Translation:Non lo ricordavo.

July 27, 2013



Why not "non l'ho ricordato"


I agree with the question. It seems a general practive in this skill to translate imperfetto into simple past, which -- up to my understanding -- is not really correct...


In English, "remember" can mean both "have in memory" and "recall/recollect". As far as I know, in Italian, the imperfect of "ricordare" means the former, while the passato prossimo means the latter. Maybe Duolingo is only taking "remember" to mean "have in memory"? Given that this is a lesson on the imperfect, it would make sense to interpret in the imperfect sense and only accept imperfect conjugations.


Okay, probably a dumb question, but why not "Non me la ricordavo"? Could the it not be feminine?


Why would "non lo mi ricordavo" be incorrect? Since both "Non mi ricordavo" and "Non lo ricordavo" are given as correct answers.


I think the right order should be me lo ricordavo


You are right...Non me lo ricordavo...accepted


Doesn't having me/mi change the meaning of the phrase? Wouldn't the translation now become: "I was not remembered"?

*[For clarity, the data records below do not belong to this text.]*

Simulation summary

Hg2MgS3 [No. 156] / LDA / second-order elastic constant C33 90.09 GPa / second-order elastic constant C44 13.40 GPa / VRH Poisson's ratio 0.389 / aggregate compressional wave velocity V_P 3.749 km s⁻¹ / transverse elastic wave velocity in the polycrystal 1.601 km s⁻¹ / Debye temperature from elastic constants 186.2 K
Zn2C [Fm-3m] / PBEsol / K_0 151 GPa
IrO4Rh [No. 65], at 4 GPa / PBEsol / cell parameter a 6.263 Å / unit cell dimension b 6.311 Å / lattice parameter c 3.110 Å / crystal density 9.704 g/cm³ / average distance from each atom to its closest neighbor 1.934 Å / smallest first-neighbour distance of iridium 1.915 Å
sinoite (disilicon dinitride oxide), -3% biaxial strain in the (001) plane / GW (G0W0 from PBE) / computed E_g (direct) 7.649 eV
Ag2Cu3InSn2 [Pm], -1% biaxial strain in the (100) plane / PET-OMAD-S (machine-learned potential) / cell volume per atom 17.4 Å³ per atom
AsO8TaY2 [No. 8], -2% biaxial strain in the (100) plane / PBE / cell parameter a 15.13 Å / unit cell dimension b 3.730 Å / lattice parameter c 5.215 Å / crystal density 6.347 g/cm³ / average distance from each atom to its closest neighbor 1.947 Å / smallest first-neighbour distance of oxygen 1.739 Å
SnSb [P6/mmm] / r2SCAN / cell volume per atom 28.1 Å³ per atom; vs experiment: SnSb (Fm-3m): volume = 28.79 Å³/atom (diffraction)
ordered PbSe0.25Te0.75 [No. 123] / MACE-MPA-0 (machine-learned potential) / cell volume per atom 34.2 Å³ per atom
NaCuSe [P4/nmm] / PBEsol (remark: without LO-TO splitting) / highest Γ-point phonon frequency 189 cm⁻¹
NaBiTi2O6 (sodium bismuth titanate) [No. 99], +1.5% biaxial strain in the (001) plane / PW91 (remark: doubtful) / electron band mass 0.86 m0
Ag3Ni3Sn2 [No. 6] / LDA (remark: doubtful: it includes the strain energy of another functional's geometry) / ΔE_f 0.00 eV/atom
willemite-II silicon nitride, -3% biaxial strain in the (110) plane / PBEsol / cell volume per atom 9.2 Å³ per atom; vs experiment: unstrained Si3N4 (P63/m): volume = 10.40 Å³/atom (295 K, diffraction)
fcc calcium [No. 225], at 8 GPa / vdW-DF-cx / cell volume per atom 30.5 Å³ per atom; vs experiment: Ca (Fm-3m) at ambient pressure: volume = 43.34 Å³/atom (diffraction)
WP [P-6m2], -1.5% biaxial strain in the (0001) plane / PET-OMat-S (machine-learned potential) / E_strain 8.331 meV per atom / mean biaxial stress (tension positive) -5.974 GPa
AlAsInSb [No. 25] / WC (remark: without LO-TO splitting) / highest Γ-point phonon frequency 325 cm⁻¹
RuIr2Si6 [I4/mmm], on the lattice of RuCo2Si6 / PBEsol / average distance from each atom to its closest neighbor 2.344 Å / average Ir-site bond length (8 nearest neighbors) 2.359 Å
ErH6KZn [No. 156] / MACE-MPA-0 (machine-learned potential) (remark: not the ground state) / cell volume per atom 10.1 Å³ per atom
8H-zinc sulfide [No. 186] / HSE06@PBE / computed E_g (direct) 3.342 eV; vs experiment: band gap = 3.83 eV (8H)
S6Sn2W [No. 164] / LDA (VWN) / density of electronic states g(E) within roughly 0.2 eV on either side of the Fermi level 0.181 states/eV per atom
AsBr2CsSn2 [No. 187] / PBEsol / crystal density 5.186 g/cm³ / average distance from each atom to its closest neighbor 3.138 Å / cell parameter a 4.223 Å / lattice parameter c 12.54 Å / average Cs-site bond length (6 nearest neighbors) 3.456 Å
BiS4V [No. 187], spins alternating (0001) planes / PBE+D3(BJ) / crystal density 5.345 g/cm³ / average distance from each atom to its closest neighbor 2.569 Å
O4Sn3Zn [No. 99] / LDA / reciprocal of the direction-averaged inverse hole effective mass 0.906 m0
ordered Si0.5Ge0.5 [No. 166], +2% uniaxial strain along [11-20] / PET-OMat-S (machine-learned potential) / lowest optical-branch frequency at the BZ center (negative for an imaginary mode) 76.33 cm⁻¹
HfO6Pb2Sn [No. 123] / RPBE / electron band mass 0.34 m0
Cs2S3 (dicesium trisulfide) [No. 36], +1% biaxial strain in the (010) plane / PBEsol / E_strain 0.130 meV per atom / mean biaxial stress (tension positive) 0.153 GPa
As2OSr4 [No. 139], +1.5% uniaxial strain along [110] / PBEsol / lowest optical-branch frequency at the BZ center (negative for an imaginary mode) 45.11 cm⁻¹
CoF7HfRb [No. 63] / PBE+U / cell volume per atom 14.8 Å³ per atom
SrFBr [P4/nmm], on the lattice of SrFCl / WC / reciprocal of the direction-averaged inverse hole effective mass 0.965 m0
C2SiV [No. 156] / PET-MAD-S 1.6 (machine-learned potential) / VRH shear modulus G 115.2 GPa / Hill-averaged Young's modulus 292.9 GPa / second-order elastic constant C11 385.1 GPa / second-order elastic constant C12 118.3 GPa / second-order elastic constant C13 126.4 GPa / second-order elastic constant C33 408.5 GPa
GaInSe3 [No. 155], on the lattice of InGaS3 / MACE-MPA-0 (machine-learned potential) / second-order elastic constant C44 7.97 GPa / VRH Poisson's ratio 0.451 / aggregate compressional wave velocity V_P 4.727 km s⁻¹ / transverse elastic wave velocity in the polycrystal 1.415 km s⁻¹ / Debye temperature from elastic constants 174.9 K
GeI6K2Sn [No. 6] / BLYP / computed VBM–CBM gap 2.03 eV
Al7As4P3 [No. 5], +2% biaxial strain in the (001) plane / PBE / cell parameter a 12.84 Å / unit cell dimension b 5.746 Å / lattice parameter c 8.765 Å / crystal density 3.013 g/cm³ / average distance from each atom to its closest neighbor 2.432 Å / smallest first-neighbour distance of arsenic 2.483 Å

Why is it specifically LO rather than LA?


Without context, using the imperfect past in italian doesn't give a very good translation.


Duolingo corrected my wrong answer with "non mi ricordavo". Can somebody explain why that's correct?


It isn't correct, as it doesn't account for the original "it". Duo sometimes gives bad corrections, because it seems that only one error at a time is changed. If you'd said what you tried ...

Ricordare and ricordarsi are a nuisance. They seem to be partly interchangeable, but any rules for when you can and can't use either are not clear to me. However, if you use the intransitive ricordarsi with an object you do have to add a preposition: di [oggetto]. And when your object is a pronoun (here "it" = lo) you have to merge it with di into the particle ne. Hence I just had non me ne ricordavo accepted; boy was I surprised!


"Non me lo ricordavo" also accepted as per September 2019.


why not: Non ne ricordavo?


if you used 'ricordarsi' instead of 'ricordare' you could say "non me ne ricordavo". ridordarsi is reflexive and in English would be equivalent to saying 'to remind oneself of/about something'. "I did not remember the time"="io non mi ricordavo del tempo". you could replace 'del tempo' with 'ne'. the 'of something would be the 'ne' (me ne ricordavo). but you could also say 'me lo ricordavo'. https://www.thoughtco.com/using-ne-in-italian-4074179


Thank you for this clarification!


why not « non ce lo ricordavo ». ?


i got it right but was told i had a typo. Interesting because it was a question where you use their words and fill in the blanks. ???Get on the stick Duoliongo.


"Lo non ricordavo" I don't know why i wrote it this way, but the order shouldn't matter TOO much in Italian. Would this work in speech?


The indirect pronoun (lo) should always come right before the verb -- non lo ricordavo. Sometimes the order is fixed :-)


"The first person pronoun in Italian is "io", not "lo"."



here lo is direct object pronoun (accusative of lui so to speak)


I don't remember who or what i was quoting from so I don't really remember the context of what I wrote. Sorry. :) Thanks for the info though.